::: Text shown :::

It's not clear to me exactly what the goal is - your output data format doesn't look particularly desirable. Nonetheless the example below should be enough to get you on your way. It addresses two points:
- That 'xref' is missing in your current output.
- How to add arbitrary whitespace (basically PCDATA content) to a document
As a side note: I've not used XML::Twig before; the documentation is actually pretty good if you are comfortable with XML concepts.
use strict;
use warnings;
use XML::Twig;
my $twig = XML::Twig->new(
twig_handlers => {
'fig' => \&figure
},
pretty_print => 'indented',
);
$twig->parse(do { local $/; <DATA> });
$twig->print;
sub figure {
my ( $twig, $figure ) = @_;
# Find all children of type label (would there really be more than 1??)
foreach my $label ($figure->children('label')) {
# Replace the label with its chidren nodes
$label->replace_with($label->cut_children);
# Find the caption and place 4 spaces before it
if (my $caption = $figure->first_child('caption')) {
my $some_whitespace = XML::Twig::Elt->new('#PCDATA' => ' ');
$some_whitespace->paste(before => $caption);
}
}
}
__DATA__
<xml>
<fig id="fig6_4">
<label><xref ref-type="page" id="page_54"/>[Figure 4]</label>
<caption>The Klein Sexual Orientation Grid</caption>
</fig>
</xml>

:::

# [Exercise]
According to the XML::Twig post above, what is missing from the current output?

::: Data extracts :::

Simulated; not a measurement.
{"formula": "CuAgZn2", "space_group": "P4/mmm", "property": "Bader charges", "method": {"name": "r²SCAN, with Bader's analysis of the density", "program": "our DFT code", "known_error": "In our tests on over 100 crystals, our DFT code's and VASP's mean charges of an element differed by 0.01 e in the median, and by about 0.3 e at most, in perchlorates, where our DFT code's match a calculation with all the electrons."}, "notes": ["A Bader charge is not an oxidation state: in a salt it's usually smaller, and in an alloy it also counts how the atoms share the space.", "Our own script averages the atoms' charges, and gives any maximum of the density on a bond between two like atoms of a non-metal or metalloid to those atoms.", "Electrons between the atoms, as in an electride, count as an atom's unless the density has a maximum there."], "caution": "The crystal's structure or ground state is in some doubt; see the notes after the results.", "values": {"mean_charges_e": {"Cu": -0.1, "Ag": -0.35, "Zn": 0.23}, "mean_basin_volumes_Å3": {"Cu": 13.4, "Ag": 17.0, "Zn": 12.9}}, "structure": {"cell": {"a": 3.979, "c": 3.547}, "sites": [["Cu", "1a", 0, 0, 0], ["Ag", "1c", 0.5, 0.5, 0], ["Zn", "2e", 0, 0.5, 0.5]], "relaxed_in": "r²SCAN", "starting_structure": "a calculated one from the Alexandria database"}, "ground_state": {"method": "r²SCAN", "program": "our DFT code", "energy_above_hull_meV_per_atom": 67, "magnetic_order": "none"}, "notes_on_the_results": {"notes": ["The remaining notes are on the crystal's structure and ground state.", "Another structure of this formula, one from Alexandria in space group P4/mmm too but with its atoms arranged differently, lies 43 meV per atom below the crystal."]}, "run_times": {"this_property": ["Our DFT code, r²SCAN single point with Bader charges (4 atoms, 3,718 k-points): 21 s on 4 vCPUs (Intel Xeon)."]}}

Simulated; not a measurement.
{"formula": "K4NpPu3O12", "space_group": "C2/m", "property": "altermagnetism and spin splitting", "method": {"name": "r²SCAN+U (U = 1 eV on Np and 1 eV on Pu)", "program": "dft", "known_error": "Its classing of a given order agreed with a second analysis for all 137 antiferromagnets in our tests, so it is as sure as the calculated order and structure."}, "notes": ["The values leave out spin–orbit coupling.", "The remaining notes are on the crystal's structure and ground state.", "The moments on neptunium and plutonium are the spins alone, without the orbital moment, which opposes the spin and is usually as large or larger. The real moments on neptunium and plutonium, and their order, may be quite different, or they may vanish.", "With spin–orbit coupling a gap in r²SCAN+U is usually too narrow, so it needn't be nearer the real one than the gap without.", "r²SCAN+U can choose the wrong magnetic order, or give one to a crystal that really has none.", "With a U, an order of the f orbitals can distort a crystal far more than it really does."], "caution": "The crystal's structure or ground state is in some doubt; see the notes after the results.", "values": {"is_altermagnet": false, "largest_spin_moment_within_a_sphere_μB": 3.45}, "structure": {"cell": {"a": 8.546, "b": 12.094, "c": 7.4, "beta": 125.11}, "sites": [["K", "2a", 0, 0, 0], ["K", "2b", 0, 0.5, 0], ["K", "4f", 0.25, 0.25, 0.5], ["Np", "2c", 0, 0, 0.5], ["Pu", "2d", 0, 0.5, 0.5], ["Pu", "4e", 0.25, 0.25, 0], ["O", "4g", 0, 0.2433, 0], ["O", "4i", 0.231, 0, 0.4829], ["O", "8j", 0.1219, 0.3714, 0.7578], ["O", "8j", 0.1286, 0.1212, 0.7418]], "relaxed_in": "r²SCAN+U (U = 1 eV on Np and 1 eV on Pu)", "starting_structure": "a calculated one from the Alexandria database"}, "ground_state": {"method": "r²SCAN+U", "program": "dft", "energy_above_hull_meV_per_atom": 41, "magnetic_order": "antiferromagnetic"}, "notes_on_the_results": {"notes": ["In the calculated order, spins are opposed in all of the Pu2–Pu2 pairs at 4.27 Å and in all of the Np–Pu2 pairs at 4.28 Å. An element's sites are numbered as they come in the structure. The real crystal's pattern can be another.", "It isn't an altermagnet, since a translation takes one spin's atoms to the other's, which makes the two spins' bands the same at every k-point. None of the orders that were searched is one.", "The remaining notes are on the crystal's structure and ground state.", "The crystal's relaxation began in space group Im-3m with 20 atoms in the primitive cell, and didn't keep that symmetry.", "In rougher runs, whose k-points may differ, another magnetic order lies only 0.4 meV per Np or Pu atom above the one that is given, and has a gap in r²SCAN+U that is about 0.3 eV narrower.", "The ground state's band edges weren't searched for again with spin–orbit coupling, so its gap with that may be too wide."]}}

:::
::: Data extracts :::

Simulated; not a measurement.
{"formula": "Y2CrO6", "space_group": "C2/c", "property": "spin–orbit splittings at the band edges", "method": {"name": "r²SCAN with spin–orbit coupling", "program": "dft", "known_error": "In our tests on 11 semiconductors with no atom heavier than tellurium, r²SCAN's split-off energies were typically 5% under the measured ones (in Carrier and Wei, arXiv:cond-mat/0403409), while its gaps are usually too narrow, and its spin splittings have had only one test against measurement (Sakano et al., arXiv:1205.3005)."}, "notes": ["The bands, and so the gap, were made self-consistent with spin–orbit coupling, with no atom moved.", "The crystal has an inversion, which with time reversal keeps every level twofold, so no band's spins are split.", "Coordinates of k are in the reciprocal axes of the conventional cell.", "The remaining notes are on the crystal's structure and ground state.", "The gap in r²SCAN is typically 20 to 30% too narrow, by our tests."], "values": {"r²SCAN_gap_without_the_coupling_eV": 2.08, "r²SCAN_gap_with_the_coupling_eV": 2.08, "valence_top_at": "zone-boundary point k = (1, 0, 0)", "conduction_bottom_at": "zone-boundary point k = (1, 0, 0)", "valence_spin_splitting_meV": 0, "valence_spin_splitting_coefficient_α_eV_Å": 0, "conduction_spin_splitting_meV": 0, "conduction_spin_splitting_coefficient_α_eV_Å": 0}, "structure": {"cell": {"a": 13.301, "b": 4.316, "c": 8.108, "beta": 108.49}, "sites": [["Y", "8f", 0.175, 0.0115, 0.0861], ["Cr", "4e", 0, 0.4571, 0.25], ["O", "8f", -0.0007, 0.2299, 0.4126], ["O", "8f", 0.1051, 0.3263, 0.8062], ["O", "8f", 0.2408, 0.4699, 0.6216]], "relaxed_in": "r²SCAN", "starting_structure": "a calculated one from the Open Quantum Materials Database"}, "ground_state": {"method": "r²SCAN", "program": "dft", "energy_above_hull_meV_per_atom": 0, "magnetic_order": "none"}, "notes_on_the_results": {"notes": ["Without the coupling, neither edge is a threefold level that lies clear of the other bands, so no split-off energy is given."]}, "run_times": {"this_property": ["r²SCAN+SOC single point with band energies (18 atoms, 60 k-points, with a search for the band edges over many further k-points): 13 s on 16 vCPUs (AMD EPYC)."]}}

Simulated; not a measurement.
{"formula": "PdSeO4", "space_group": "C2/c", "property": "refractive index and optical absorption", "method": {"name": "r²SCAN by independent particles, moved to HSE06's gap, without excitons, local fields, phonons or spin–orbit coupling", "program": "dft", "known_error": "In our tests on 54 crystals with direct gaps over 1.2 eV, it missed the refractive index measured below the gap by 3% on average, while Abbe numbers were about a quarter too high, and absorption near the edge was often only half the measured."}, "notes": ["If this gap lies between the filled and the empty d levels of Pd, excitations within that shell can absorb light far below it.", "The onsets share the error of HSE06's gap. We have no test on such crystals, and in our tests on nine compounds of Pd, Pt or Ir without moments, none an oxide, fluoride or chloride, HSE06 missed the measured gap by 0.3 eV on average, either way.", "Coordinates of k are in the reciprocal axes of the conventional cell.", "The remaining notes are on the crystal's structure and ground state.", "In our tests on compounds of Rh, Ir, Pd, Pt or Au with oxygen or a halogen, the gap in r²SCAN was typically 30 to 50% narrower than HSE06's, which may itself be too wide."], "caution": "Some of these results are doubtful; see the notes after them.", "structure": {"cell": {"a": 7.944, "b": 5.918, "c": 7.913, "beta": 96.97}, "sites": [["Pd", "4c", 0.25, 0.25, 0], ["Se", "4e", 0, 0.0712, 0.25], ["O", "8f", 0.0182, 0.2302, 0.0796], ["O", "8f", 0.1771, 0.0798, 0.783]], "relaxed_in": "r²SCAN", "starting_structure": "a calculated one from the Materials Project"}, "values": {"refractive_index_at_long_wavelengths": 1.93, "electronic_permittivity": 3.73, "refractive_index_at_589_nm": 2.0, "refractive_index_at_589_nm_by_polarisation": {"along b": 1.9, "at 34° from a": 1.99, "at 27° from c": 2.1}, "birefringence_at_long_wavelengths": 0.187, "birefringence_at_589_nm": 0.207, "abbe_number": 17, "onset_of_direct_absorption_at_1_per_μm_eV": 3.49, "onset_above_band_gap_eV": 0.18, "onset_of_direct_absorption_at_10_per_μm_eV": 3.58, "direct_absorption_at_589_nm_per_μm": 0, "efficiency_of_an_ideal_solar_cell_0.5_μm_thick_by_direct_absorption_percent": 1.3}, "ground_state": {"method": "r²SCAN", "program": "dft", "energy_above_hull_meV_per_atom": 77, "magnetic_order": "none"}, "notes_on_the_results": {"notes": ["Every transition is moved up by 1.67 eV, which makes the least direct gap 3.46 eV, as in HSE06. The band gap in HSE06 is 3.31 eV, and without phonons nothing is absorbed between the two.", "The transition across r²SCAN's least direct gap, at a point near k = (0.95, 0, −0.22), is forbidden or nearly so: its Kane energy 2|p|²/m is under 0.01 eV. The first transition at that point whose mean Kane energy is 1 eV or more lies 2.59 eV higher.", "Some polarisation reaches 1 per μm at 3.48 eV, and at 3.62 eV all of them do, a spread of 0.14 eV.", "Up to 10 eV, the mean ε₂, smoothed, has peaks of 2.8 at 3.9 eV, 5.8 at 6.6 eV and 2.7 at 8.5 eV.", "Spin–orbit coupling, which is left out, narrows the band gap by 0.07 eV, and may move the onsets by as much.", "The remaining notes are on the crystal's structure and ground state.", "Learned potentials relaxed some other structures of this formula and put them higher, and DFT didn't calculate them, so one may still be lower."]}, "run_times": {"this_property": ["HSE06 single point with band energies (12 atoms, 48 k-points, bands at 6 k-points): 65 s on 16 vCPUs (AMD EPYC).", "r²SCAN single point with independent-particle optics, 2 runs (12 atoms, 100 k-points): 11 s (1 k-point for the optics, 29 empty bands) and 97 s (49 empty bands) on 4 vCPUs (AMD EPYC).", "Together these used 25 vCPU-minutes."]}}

:::

# [Result for this exercise]
'xref'